Home→Forums→Relationships→He Left me after 7 years together for Conservative Parents.. Help me Please!→Reply To: He Left me after 7 years together for Conservative Parents.. Help me Please!
Dear Sushmita:
“My parents do have issues. It’s 24/7 of fighting and blaming each other, using abusive words”- having parents who fight 24/7 has been bad for you, but you found a place in the chaotic scene of your parents, the place (role, job) of The Counselor:
“in all this chaos me and my mother we were close I have been listening to her stories all over again and again whole my life… I tried to help my parents again and again by trying to make them understand that issues they are fighting for are not worth it“- you provided your mother with individual counseling and you provided both your parents with marital counseling. This job gave you meaning, it made you feel that you have an important place in the family.
“Many times previously before this incident, I tried to sort things out between me and my father“- as The Counselor, you tried to fix the relationship between you and your father.
“but then one fine day we’ll end up in a heated debate, then only when we stopped talking to each other there was peace in the house. I feel shattered.. so much burdened by the pressure of taking care of your parents“- your job as The Counselor was impossible to succeed because even if your parents attended couple counseling with the most competent, professional marital counselor, she/ he n(the counselor) could have easily failed to cause any long-term positive change in your parents’ chaotic and aggressive relationship.
I think that you recently realized that you failed at your job and that you therefore lost your place in the family. I hope that you don’t try to resume the job of The Counselor in the context of your parents.
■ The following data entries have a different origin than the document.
Computed properties of NaFeH3 (P63/mmc)

The starting structure is a calculated one, made by putting other elements into a structure from the Materials Project or the Crystallography Open Database and relaxing it with the learned potential PET-OMat.

How was it computed?
PBEsol: plane-wave DFT (our DFT code), gave the structure
HSE06: hybrid DFT (our DFT code), at the PBEsol geometry
PET-OMat-S: machine-learned potential, relaxed for itself

Computing times, on virtual CPUs of a shared AMD EPYC server
Method | k-points | One run
PBEsol (our DFT code) | 7×7×7 | 21 s on 1 CPU
r2SCAN (VASP) | 7×7×7 | not given
r2SCAN-L (VASP) | 7×7×7 | not given
TASK (VASP) | 7×7×7 | not given
HSE06 (our DFT code) | 7×7×7 | 39 s on 6 CPUs
PET-OMat-S | n/a | under 1 s on 1 CPU
PBEsol+DMFT (w2dynamics) | 8×8×8 | not given
One run is the wall time to compute the 10-atom cell from scratch, at fixed geometry with those k-points, plus any analysis of its bands, orbitals and charges, which differs between methods. DMFT's k-points and times are for primitive cells, which can have fewer atoms, and one run covers its bands and all the iterations of its loop.

HSE06 tends to make a metal's bands too wide and its moments too large, so a GGA is often nearer to measurement. The density of states is a broadened average over interpolated bands, and can be 20% or more from the value at the Fermi level itself. Bulk NaFeH3 was computed with parallel spins. At its relaxed geometry under PBEsol, the lower of two antiparallel starts ends within 15 meV per magnetic atom, so the true order is left open. A review of the runs doubts the spin moment per atom, band gap, density of states and formation energy from HSE06 (our DFT code), as the run may have ended in a false, metastable or unconverged electronic or spin state.

Where are the atoms?
The crystal is hexagonal (P63/mmc). Its primitive cell in extended XYZ format, in Å:
10
Lattice="5.0224 0 0 -2.5112 4.3495 0 0 0 4.5375" pbc="T T T"
H 2.511 3.103 3.403
H 0 1.246 1.134
H -1.432 3.726 1.134
H 3.943 0.623 3.403
H 1.079 0.623 3.403
H 1.432 3.726 1.134
Na 0 2.9 3.403
Na 2.511 1.45 1.134
Fe 0 0 2.269
Fe 0 0 0

What does the calculation predict?
Property | PBEsol | HSE06 | PET-OMat-S
Formation energy (eV/atom) | −0.106 | n/a | −0.095
Spin moment per atom (μB) | 0.35 | 0.45 | n/a
Volume per atom (Å³) | 9.91 | n/a | 10.32
Bulk modulus (GPa) | 38 | n/a | 33
Density of states at E_F (states/eV per atom) | 0.46 | 0.18 | n/a
Shear modulus (GPa) | 20 | n/a | 17

It has no band gap in PBEsol, and the states at the Fermi level are mainly Fe d. It has none in HSE06 either. Dynamical mean-field theory (PBEsol+DMFT in w2dynamics; U = 6.6 eV and J = 0.82 eV on Fe d) describes the paramagnet at 600 K. Such results depend on U and J. The paramagnet is a bad metal, in which d electrons of Fe scatter too strongly to form quasiparticles, so it has no mass enhancement. It has unscreened d moments of up to 1.4 μB.

What is known of its stability?
At 0 K, PBEsol finds no imaginary vibration at the zone centre.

Computed properties of Sr5CaGa4As8 (C2)

This crystal was built from Ca3Ga2P4 (C2/c) by replacing P by As, then replacing 83.3% of the Ca by Sr in an ordered pattern.

Structure relaxed by HSE06 in a DFT program. Relaxed separately: r2SCAN and the machine-learned potential PET-MAD-S 1.6.

Computing times, on virtual CPUs of a shared AMD EPYC server
Method | k-points | One run
HSE06 | 3×3×3 | 1.8 min on 4 CPUs
r2SCAN | 3×3×3 | 1.7 min on 2 CPUs
r2SCAN+D3(BJ) | 3×3×3 | 79 s on 1 CPU
HISS | 3×3×3 | 2.6 min on 4 CPUs
PET-MAD-S 1.6 | n/a | under 1 s on 1 CPU
One run is the wall time to compute the 18-atom cell from scratch, at fixed geometry with those k-points, plus any analysis of its bands, orbitals and charges, which differs between methods. Semilocal runs correct the energies, forces and stresses of HSE06 and HISS for a coarse k-mesh, and a single run's time leaves them out.

The HSE06 k-mesh is coarse, which can put its gap about 0.05 eV off.

The crystal is monoclinic (C2). Its primitive cell in POSCAR format:
Sr5CaGa4As8
1.0
6.7188 -5.2522 0.0443
6.7188 5.2522 0.0443
-0.0768 0 6.7893
As Ca Sr Ga
8 1 5 4
Direct
0.7909 0.4375 0.4736
0.2066 0.5556 0.5252
0.5625 0.2091 0.0264
0.4444 0.7934 0.9748
0.0703 0.2393 0.9352
0.9309 0.7672 0.0768
0.7607 0.9297 0.5648
0.2328 0.0691 0.4232
0.899 0.101 0.25
0.0986 0.9014 0.75
0.7537 0.4973 0.9683
0.2497 0.5054 0.0336
0.5027 0.2463 0.5317
0.4946 0.7503 0.4664
0.0796 0.3209 0.5856
0.917 0.6731 0.4174
0.6791 0.9204 0.9144
0.3269 0.083 0.0826

Band gap (eV): HSE06 gives 1.35, r2SCAN gives 1.09
Formation energy (eV/atom): HSE06 gives −1.006, r2SCAN gives −1.065, PET-MAD-S 1.6 gives −1.065
Volume per atom (Å³): HSE06 gives 26.62, r2SCAN gives 26.54, PET-MAD-S 1.6 gives 26.47
Bulk modulus (GPa): PET-MAD-S 1.6 gives 47

In HSE06 the gap is indirect. PBEsol in a DFT program disagrees on the band gap, giving 0.65 eV.

At 0 K, HSE06 finds no imaginary vibration at the zone centre. Its HSE06 energy of mixing from Ca3Ga2As4 and Sr3Ga2As4 in the C2/c structure is −8 meV/atom.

Computed properties of W3MoSe5Te3 (P3m1)

The starting structure is that of WSe2 (P6_3/mmc), with 3/8 of the Se replaced by Te and 1/4 of the W replaced by Mo in one ordered arrangement.

Method
rev-vdW-DF2: plane-wave DFT (VASP), gave the structure
HSE06@PBE: hybrid DFT (GPAW), at the rev-vdW-DF2 geometry
GLLB-SC: DFT with a model potential (GPAW), at the rev-vdW-DF2 geometry

Computing times, on virtual CPUs of a shared server
Method | k-points | One run
rev-vdW-DF2 (VASP) | 9×9×1 | not given
GLLB-SC (GPAW) | 9×9×1 | 2.8 min on 2 CPUs
HSE06@PBE (GPAW) | 5×5×1 | 2.3 min on 4 CPUs
One run is the wall time to compute the 12-atom cell from scratch, at fixed geometry with those k-points, plus any analysis of its bands, orbitals and charges, which differs between methods.

Spin-orbit coupling is left out of the properties listed below, though the crystal holds Te and W.

Structure
The crystal is trigonal, P3m1 (No. 156), with a = 3.386 Å, c = 26.953 Å. Its sites are Se 1c (2/3, 1/3, 0.5588), 1c (2/3, 1/3, 0.6818), 1c (2/3, 1/3, 0.0658), 1c (2/3, 1/3, 0.1888), 1b (1/3, 2/3, 0.4422); Mo 1c (2/3, 1/3, 0.3816); Te 1b (1/3, 2/3, 0.8039), 1b (1/3, 2/3, 0.9438), 1b (1/3, 2/3, 0.3116); W 1b (1/3, 2/3, 0.6203), 1c (2/3, 1/3, 0.8739), 1b (1/3, 2/3, 0.1274).

Properties
Property | Method and value
Band gap (eV) | rev-vdW-DF2 gives 0.60, HSE06@PBE gives 1.10, GLLB-SC gives 0.80
Formation energy (eV/atom) | rev-vdW-DF2 gives −0.378
Volume per atom (Å³) | rev-vdW-DF2 gives 22.31
Bulk modulus (GPa) | rev-vdW-DF2 gives 47
Harmonic-mean electron mass (m_e) | rev-vdW-DF2 gives 0.483, GLLB-SC gives 0.468
Shear modulus (GPa) | rev-vdW-DF2 gives 35

In rev-vdW-DF2 the gap is nearly direct; the valence edge is mainly W d and Se p; the conduction edge is mainly W d.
Crystal record: YLuTa2O8 (C2)

The starting structure is that of YTaO4 (C2/c), with 1/2 of the Y replaced by Lu in one ordered arrangement.

How was it computed?
VASP relaxed the cell in PBE, with PBE PAW potentials (O, Y_sv, Lu_3, Ta_pv), a 520 eV cutoff, Gaussian smearing of 0.02 eV. That geometry also served for the hybrid HSE06@PBE (GPAW). A copy was also relaxed with the machine-learned potential MACE-MPA-0.

Computing times, on virtual CPUs of a shared server
Method | k-points | One run
PBE (VASP) | 5×5×6 | not given
r2SCAN+rVV10 (VASP) | 5×5×6 | not given
HSE06@PBE (GPAW) | 3×3×4 | 5.1 min on 8 CPUs
MACE-MPA-0 | n/a | under 1 s on 1 CPU
One run is the wall time to compute the 12-atom cell from scratch, at fixed geometry with those k-points, plus any analysis of its bands, orbitals and charges, which differs between methods.

The HSE06@PBE k-mesh misses a band edge, which was reached by a step of 0.11 eV along the PBE bands. PBE (VASP): With the Lu_3 pseudopotential, Lu's bonds to O and F come out up to about 1% shorter than in all-electron runs with the same functional, and volumes up to 4% smaller.

Where are the atoms?
Monoclinic, C2 (No. 5), with a = 6.983 Å, b = 10.978 Å, c = 5.072 Å, β = 130.8°
O 4c (0.254, 0.4693, 0.535), 4c (0.163, 0.2090, 0.414), 4c (0.254, 0.5327, 0.031), 4c (0.345, 0.2888, 0.096)
Y 2a (0, 0.3684, 0)
Lu 2b (0, 0.6319, 1/2)
Ta 2a (0, 0.8981, 0), 2b (0, 0.1020, 1/2)

What does the calculation predict?
Property | Method and value
Band gap (eV) | PBE gives 4.05, HSE06@PBE gives 5.94
Formation energy (eV/atom) | PBE gives −3.285, MACE-MPA-0 gives −3.441
Volume per atom (Å³) | PBE gives 12.26, MACE-MPA-0 gives 12.32
Bulk modulus (GPa) | MACE-MPA-0 gives 158
Harmonic-mean hole mass (m_e) | PBE gives 1.88

In PBE the gap is indirect; the valence edge is mainly O p; the conduction edge is mainly Ta d.

What is known of its stability?
At 0 K, MACE-MPA-0 finds no imaginary vibration in a supercell of 24 atoms.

Monoclinic AgPO2 from first principles

This crystal was modelled from AuPS2 (Pm) by replacing S by O, then replacing Au by Ag.

The geometry is from HSE06+D3 (VASP, 520 eV cutoff) under symmetry constraints. Single-point runs followed with RPA@r2SCAN (VASP). Values from r2SCAN+D3(BJ) (VASP) follow a separate relaxation.

Computing times, on virtual CPUs of a shared Intel Xeon server
Method | k-points | One run
HSE06+D3 (VASP) | 3×6×4 | not given
r2SCAN+D3(BJ) (VASP) | 5×10×7 | not given
MS2 (GPAW) | 5×10×7 | 7.1 min on 2 CPUs
HLE17 (VASP) | 5×10×7 | not given
PBEsol0 (VASP) | 3×6×4 | not given
RPA@r2SCAN (VASP) | n/a | not given
One run is the wall time to compute the 4-atom cell from scratch, at fixed geometry with those k-points, plus any analysis of its bands, orbitals and charges, which differs between methods. Semilocal runs correct the energies, forces and stresses of HSE06+D3 (VASP) for a coarse k-mesh, and a single run's time leaves them out. The RPA's time for a cell covers about twenty starts of its program, on the primitive cell and several k-meshes, which count as one run.

The cell's proportions changed by 47% as it relaxed. The formation energy's elemental references include orthorhombic P. The RPA's numerical error is about 5 meV per atom in a crystal with a clear gap and 15 in one without, or at times three times that, so it doesn't resolve smaller differences. HSE06+D3 (VASP): In tests on layered crystals, this functional mostly had a layer's own lattice within 1%, but put the layers 2 to 3% too far apart. The HSE06+D3 k-mesh is coarse, which can put its gap about 0.05 eV off.

data_AgPO2
_symmetry_space_group_name_H-M 'Pm'
_symmetry_Int_Tables_number 6
_cell_length_a 4.941
_cell_length_b 2.725
_cell_length_c 5.14
_cell_angle_alpha 90
_cell_angle_beta 115.25
_cell_angle_gamma 90
loop_
_atom_site_label
_atom_site_fract_x
_atom_site_fract_y
_atom_site_fract_z
P1 0.5135 0 0.6382
O1 0.4486 0 0.3258
O2 0.3363 0.5 0.6815
Ag1 0.0063 0 0.9936

Property | HSE06+D3 | r2SCAN+D3(BJ) | RPA@r2SCAN
Band gap (eV) | 2.18 | 1.36 | n/a
Formation energy (eV/atom) | n/a | −1.208 | −1.131
Volume per atom (Å³) | 15.65 | 14.97 | n/a
Harmonic-mean electron mass (m_e) | n/a | 0.677 | n/a

In HSE06+D3 the gap is indirect; the valence edge is mainly Ag d and O p. The hybrid PBEsol0 in the program VASP disagrees on the band gap, giving 2.81 eV. Local-orbital LDA in the program SIESTA disagrees on the band gap, giving 0.74 eV.

At 0 K, the machine-learned potential MACE-MPA-0+D3(BJ) finds almost no stiffness against one strain.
Mo8Rh4AlNi3 (I4/mmm)

Mo8Rh4AlNi3 was derived from W2RhCo (P4/mmm) by replacing W by Mo, then replacing Co by Al, then replacing 75% of the Al by Ni in an ordered pattern.

The geometry is from r2SCAN (our DFT code, 500 eV cutoff) under symmetry constraints. Single-point runs followed with the hybrid HSE06 (our DFT code). Values from PBEsol (our DFT code) follow a separate relaxation.

Computing times, on virtual CPUs of a shared Intel Xeon server
Method | k-points | One run
r2SCAN (our DFT code) | 6×6×6 | 3.6 min on 2 CPUs
r2SCAN (VASP) | 6×6×6 | not given
PBEsol (our DFT code) | 6×6×6 | 3.4 min on 1 CPU
HSE06 (our DFT code) | 6×6×6 | 11 min on 12 CPUs
One run is the wall time to compute the 16-atom cell from scratch, at fixed geometry with those k-points, plus any analysis of its bands, orbitals and charges, which differs between methods.

The properties listed below are for a state with no moment on Ni. HSE06 tends to make a metal's bands too wide and its moments too large, so a GGA is often nearer to measurement. The density of states is a broadened average over interpolated bands, and can be 20% or more from the value at the Fermi level itself.

The crystal is tetragonal (I4/mmm). Its primitive cell in fractional coordinates:
a, b, c = 5.4, 5.4, 8.582 Å; α, β, γ = 108.34°, 71.66°, 90°
Ni 0.25 0.75 0
Ni 0.25 0.25 0
Ni 0.75 0.75 0
Al 0.75 0.25 0
Rh 0.0024 0.9976 0.4952
Rh 0 0.5 0.5
Rh 0.5 0 0.5
Rh 0.4976 0.5024 0.5048
Mo 0.8816 0.1184 0.244
Mo 0.8816 0.6257 0.244
Mo 0.3743 0.1184 0.244
Mo 0.3743 0.6257 0.244
Mo 0.6184 0.3816 0.756
Mo 0.6184 0.8743 0.756
Mo 0.1257 0.3816 0.756
Mo 0.1257 0.8743 0.756

Formation energy (eV/atom): r2SCAN gives −0.060, PBEsol gives −0.088
Volume per atom (Å³): r2SCAN gives 14.01, PBEsol gives 13.80
Bulk modulus (GPa): PBEsol gives 262
Density of states within 0.4 eV of E_F (states/eV per atom): r2SCAN gives 0.82, HSE06 gives 0.63, PBEsol gives 0.87
Shear modulus (GPa): PBEsol gives 111

It has no band gap in r2SCAN, and the states at the Fermi level are mainly Mo d and Ni d. It has none in HSE06 either.

At 0 K, PBEsol finds no imaginary vibration at the zone centre. Its r2SCAN energy of mixing from Mo2RhAl and Mo2RhNi in the P4/mmm structure is +13 meV/atom.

AgCoZr2F11 (P-1)

The starting structure is that of NaCuZr2F11 (P-1), with Cu replaced by Co, and Na replaced by Ag.

Method
VASP relaxed the atoms and the lattice in PBE+U, with PBE PAW potentials (F, Co, Zr_sv, Ag), a 520 eV cutoff, Gaussian smearing of 0.05 eV, U = 3.32 eV on Co d and 4×5×3 k-points along the computed cell's own vectors. r2SCAN was run once at that geometry, with no U, from the same starting spins. The spins are collinear and spin–orbit coupling is left out, so no moment has an orbital part. An atom's moment is the part within a sphere round it, so the atoms' moments needn't add up to the cell's. In a test, such moments on V to Ni lay typically 0.2 to 0.4 μB from measured ordered moments.

Computing times, on virtual CPUs of a shared Intel Xeon server
Method | k-points | Work | Runs | Total CPU time
PBE+U (VASP) | 4×5×3 | 1 cell of 15 atoms, relaxed | 2 | 70 min
r2SCAN (VASP) | 4×5×3 | 1 cell of 15 atoms, fixed geometry | 1 | 3.3 h
A total includes any relaxation, mostly from another method's geometry, and further runs for band edges, spin states, other properties or references, whose cells and meshes can differ.

The PBE+U formation energy is against the pure elements, each relaxed by the same method but with no U on Co. It includes the fitted corrections of Wang et al. (2021) that the Materials Project uses: −0.462 eV for each F and −1.638 eV for each Co. In a test on known compounds, such values lay typically 0.05 eV per atom from measured enthalpies, and over 0.18 in one case of ten. It doesn't show whether the crystal is stable against other compounds.

Structure
The crystal is triclinic, P-1 (No. 2), with a = 5.790 Å, b = 5.836 Å, c = 7.856 Å, α = 69.8°, β = 69.7°, γ = 73.3°. These and the sites are of the conventional cell, and the computed one has 15 atoms.

Element | Site | Position | Spin moment in PBE+U (μB) | Spin moment in r2SCAN (μB)
F | 2i | 0.2562, 0.3069, 0.8828 | 0.00 | 0.00
F | 2i | 0.1981, 0.7735, 0.3148 | 0.02 | 0.02
F | 2i | 0.7579, 0.1806, 0.3253 | 0.02 | 0.03
F | 2i | 0.6459, 0.3174, 0.0083 | 0.00 | 0.00
F | 2i | 0.2311, 0.2554, 0.3499 | 0.02 | 0.02
F | 1h | 1/2, 1/2, 1/2 | 0.00 | 0.00
Co | 1b | 0, 0, 1/2 | 2.82 | 2.80
Zr | 2i | 0.4870, 0.4852, 0.2423 | 0.01 | 0.01
Ag | 1a | 0, 0, 0 | 0.00 | 0.00

Results
Net spin moment of the 15-atom cell: PBE+U gives 3.00 μB, r2SCAN gives 3.00 μB
Formation energy: PBE+U gives −3.383 eV/atom
Volume: PBE+U gives 15.28 Å³ per atom

In PBE+U the state given has parallel spins, and a gap at the computed k-points. Its spins started with sizes of 4 μB on Co. The crystal was relaxed from a start with parallel spins. No other order was tried, so the true one is left open. The relaxation kept the symmetry of the atoms and their starting spins. Any distortions of under 0.02 Å were then averaged out.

Crystal record: Ag3AuCu2Sn2 (Amm2)

The starting structure is that of Cu3Sn (P6_3/mmc), with 1/2 of the Cu replaced by Ag and 1/6 of the Cu replaced by Au in one ordered arrangement.

How was it computed?
We optimised the atoms and lattice with plane-wave PBEsol in VASP, keeping the symmetry. For comparison we relaxed it with the machine-learned potential PET-OMat-S and rSCAN (VASP).

Computing times, on virtual CPUs of a shared server
Method | k-points | One run
PBEsol (VASP) | 9×8×8 | 2.1 min on 4 CPUs
rSCAN (VASP) | 9×8×8 | 2.8 min on 16 CPUs
PET-OMat-S | n/a | under 1 s on 1 CPU
One run is the wall time to compute the 8-atom cell from scratch, at fixed geometry with those k-points, plus any analysis of its bands, orbitals and charges, which differs between methods.

The density of states is a broadened average over interpolated bands, and can be 20% or more from the value at the Fermi level itself.

Where are the atoms?
data_Ag3AuCu2Sn2
_symmetry_space_group_name_H-M 'Amm2'
_symmetry_Int_Tables_number 38
_cell_length_a 4.595
_cell_length_b 5.923
_cell_length_c 9.942
_cell_angle_alpha 90
_cell_angle_beta 90
_cell_angle_gamma 90
loop_
_atom_site_label
_atom_site_fract_x
_atom_site_fract_y
_atom_site_fract_z
Cu1 0.5 0.2231 0.0815
Ag1 0 0.2558 0.4227
Ag2 0 0 0.1644
Sn1 0.5 0 0.3367
Sn2 0 0 0.6611
Au1 0.5 0 0.8293

What is known of its stability?
At 0 K, PET-OMat-S finds a vibration that is very soft or unstable.

What does the calculation predict?
Property | PBEsol | PET-OMat-S | rSCAN
Formation energy (eV/atom) | −0.006 | 0.014 | n/a
Volume per atom (Å³) | 16.91 | 18.00 | 17.41
Bulk modulus (GPa) | n/a | 83 | n/a
Density of states at E_F (states/eV per atom) | 0.27 | n/a | 0.26

It has no band gap in PBEsol.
Tetragonal Be2SnPbBi4 from first principles

Be2SnPbBi4 was built from BeSnSb2 (I-42d; itself a constructed crystal) by replacing 50% of the Sn by Pb in an ordered pattern, then replacing Sb by Bi.

Structure relaxed by r2SCAN in the program VASP. Relaxed separately: PBEsol (VASP), the machine-learned potential PET-OMAD-S and optPBE-vdW (VASP).

Computing times, on virtual CPUs of a shared Intel Xeon server
Method | k-points | One run
r2SCAN (VASP) | 8×8×8 | 2.6 min on 8 CPUs
PBEsol (VASP) | 8×8×8 | 2 min on 4 CPUs
optPBE-vdW (VASP) | 8×8×8 | 2.7 min on 6 CPUs
HSE06 (VASP) | 8×8×8 | 3.4 h on 16 CPUs
PET-OMAD-S | n/a | under 1 s on 1 CPU
One run is the wall time to compute the 8-atom cell from scratch, at fixed geometry with those k-points, plus any analysis of its bands, orbitals and charges, which differs between methods. HSE06 (VASP) takes its exact exchange from every second k-point along each axis.

optPBE-vdW is a nonlocal van der Waals functional whose exchange was fitted to molecular dimers. The density of states is a broadened average over interpolated bands, and can be 20% or more from the value at the Fermi level itself.

Property | r2SCAN | PBEsol | PET-OMAD-S | optPBE-vdW
Formation energy (eV/atom) | 0.184 | 0.247 | 0.229 | 0.214
Volume per atom (Å³) | 31.51 | 30.79 | 30.75 | 32.60
Bulk modulus (GPa) | n/a | n/a | 42 | n/a
Density of states at E_F (states/eV per atom) | 0.10 | 0.15 | n/a | 0.16

It has no band gap in r2SCAN, and the states at the Fermi level are mainly Bi p. It has none in HSE06 either.

At 0 K, PET-OMAD-S finds no imaginary vibration in a supercell of 64 atoms. In r2SCAN it is unstable against its elements.

The crystal is tetragonal, I-4 (No. 82), with a = 6.289 Å, c = 12.748 Å. Its sites are Be 2c (0, 1/2, 1/4), 2a (0, 0, 0); Pb 2d (1/2, 0, 1/4); Sn 2b (0, 0, 1/2); Bi 8g (0.244, 0.310, 0.3772).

LuCoSn4 (Cmmm)

The starting structure is that of LuNiSn4 (Cmmm), with Ni replaced by Co.

VASP relaxed the atoms and the lattice in PBE, with PBE PAW potentials (Co, Sn_d, Lu_3), a 520 eV cutoff, Gaussian smearing of 0.1 eV and 6×6×6 k-points along the computed cell's own vectors. The spins are collinear and spin–orbit coupling is left out, so no moment has an orbital part. An atom's moment is the part within a sphere round it, so the atoms' moments needn't add up to the cell's.

Computing times, on virtual CPUs of a shared Intel Xeon server
Method | k-points | Work | Runs | Total CPU time
PBE (VASP) | 6×6×6 | 1 cell of 12 atoms, relaxed | 7 | 13 h
A total includes any relaxation, mostly from another method's geometry, and further runs for band edges, spin states, other properties or references, whose cells and meshes can differ.

A machine-learned potential finds that the relaxed structure, once disturbed, distorts and gains about 23 meV per atom or more. The PBE formation energy is against the pure elements, each relaxed by the same method, and has no fitted corrections. In a test on known compounds, such values lay typically 0.05 eV per atom from measured enthalpies, and over 0.18 in one case of ten. It doesn't show whether the crystal is stable against other compounds.

Property | Method and value
Net spin moment of the 12-atom cell | PBE gives 0.00 μB
Formation energy | PBE gives −0.258 eV/atom
Volume | PBE gives 22.85 Å³ per atom

In PBE the state given has no atom with a moment of 0.1 μB or more, and no gap or one of under 0.1 eV. Its spins started with sizes of 2.5 μB on Co. The crystal was first relaxed from a start with parallel spins, and two other patterns of signs were then tried at that geometry. Both ended with much the same moments as the first. An order that wasn't tried may lie lower. The relaxation kept the symmetry of the atoms and their starting spins. Any distortions of under 0.02 Å were then averaged out.

The crystal is orthorhombic (Cmmm). Its 12-atom cell in JSON:
{"lattice_angstrom": [[4.3746, 0.0, 0.0], [0.0, 0.0, 4.3871], [2.1873, -14.2867, 0.0]], "species": ["Co", "Co", "Sn", "Sn", "Sn", "Sn", "Sn", "Sn", "Sn", "Sn", "Lu", "Lu"], "fractional": [[0.0508, 0.5, 0.8984], [0.9492, 0.5, 0.1016], [0.5, 0.5, 0.0], [0.0, 0.0, 0.0], [0.214, 0.5, 0.5719], [0.786, 0.5, 0.4281], [0.6094, 0.5, 0.7813], [0.3906, 0.5, 0.2187], [0.1092, 0.0, 0.7816], [0.8908, 0.0, 0.2184], [0.3061, 0.0, 0.3878], [0.6939, 0.0, 0.6122]]}

Spin moments in μB, in the same order of atoms:
PBE: 0.00 0.00 0.00 0.00 0.00 0.00 0.00 0.00 0.00 0.00 0.00 0.00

AsSBr (P21/m)

The starting structure is a calculated one from the Alexandria database (agm003278063).

How was it computed?
We optimised the atoms and lattice with plane-wave HSE06+D3 in VASP, keeping the symmetry. For comparison we relaxed it with r2SCAN+D3(BJ) (our DFT code) and the machine-learned potential PET-OMAD-S+D3(BJ).

Computing times, on virtual CPUs of a shared Intel Xeon server
Method | k-points | One run
HSE06+D3 (VASP) | 3×4×3 | not given
r2SCAN+D3(BJ) (our DFT code) | 4×6×4 | 58 s on 1 CPU
r2SCAN+D3(BJ)-ATM (our DFT code) | 4×6×4 | 28 s on 1 CPU
TASK (VASP) | 4×6×4 | not given
HISS (our DFT code) | 2×4×2 | 62 s on 1 CPU
PET-OMAD-S+D3(BJ) | n/a | under 1 s on 1 CPU
One run is the wall time to compute the 6-atom cell from scratch, at fixed geometry with those k-points, plus any analysis of its bands, orbitals and charges, which differs between methods. Semilocal runs correct the energies, forces and stresses of HSE06+D3 (VASP) for a coarse k-mesh, and a single run's time leaves them out.

The formation energy's elemental references include the Br2 molecule and the S8 molecule. HSE06+D3 (VASP): In tests on layered crystals, this functional mostly had a layer's own lattice within 1%, but put the layers 2 to 3% too far apart. The HSE06+D3 k-mesh is coarse, which can put its gap about 0.05 eV off.

What does the calculation predict?
Property | Method and value
Band gap (eV) | HSE06+D3 gives 1.92, r2SCAN+D3(BJ) gives 1.43
Formation energy (eV/atom) | r2SCAN+D3(BJ) gives −0.411, PET-OMAD-S+D3(BJ) gives −0.464
Volume per atom (Å³) | HSE06+D3 gives 26.17, r2SCAN+D3(BJ) gives 25.52, PET-OMAD-S+D3(BJ) gives 23.02
Bulk modulus (GPa) | PET-OMAD-S+D3(BJ) gives 28
Harmonic-mean hole mass (m_e) | r2SCAN+D3(BJ) gives 1.14
Shear modulus (GPa) | PET-OMAD-S+D3(BJ) gives 10

What is known of its stability?
At 0 K, rVV10 in our DFT code finds no imaginary vibration at the zone centre.

Where are the atoms?
The crystal is monoclinic (P21/m). Its primitive cell in fractional coordinates:
a, b, c = 6.729, 3.711, 6.29 Å; α, β, γ = 90°, 90.8°, 90°
S 0.9315 0.75 0.288
S 0.0685 0.25 0.712
As 0.2122 0.75 0.4937
As 0.7878 0.25 0.5063
Br 0.6258 0.75 0.7732
Br 0.3742 0.25 0.2268

As has 2 Br at 2.74 and 3 S at 2.27 to 2.51 Å.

“I was close to them. But now after this incident even when I talk it has left this void that doesn’t feel like it’ll be filled ever again. I don’t have anyone…with them too it feels so superficial… I haven’t been able to hug them or call them maa papa after the incident… It’s just like I am carrying myself and dragging myself with no sense of connection to anything…It just feels like having a body with no sense of self and connection to God to anyone around“- I think that you lost your job and place within the family, and therefore you lost the CONNECTION to them and to yourself. That loss of connection is the void you mentioned.
Depression is what fills the void left after losing connection to people.
“I feel scared that If I don’t get out of this I will be left lonely forever” – you will not be lonely forever. It only feels this way.
“My father used to say.. “- it shouldn’t matter what he used to say or what he says now because there is no wisdom in what he says: if there was, his marriage wouldn’t still have issues 24/7.
“I have given up on them now. I consider myself very empathetic person but it now feels like curse to me. I used to see love everywhere around me. In the animals flowers“- counselors need empathy so to be able to help their clients. Your empathy grew and grew through the years you acted like a counselor. Empathy feels like a curse now, but it will serve you well in the future. Your interests in animals and flowers, in gardening, etc., will return. Give it time.
“I have friends but how many you can tell someone same thing again and again”- you are welcome to post here the same thing again and again. I am interested in reading from you and will reply whenever you post!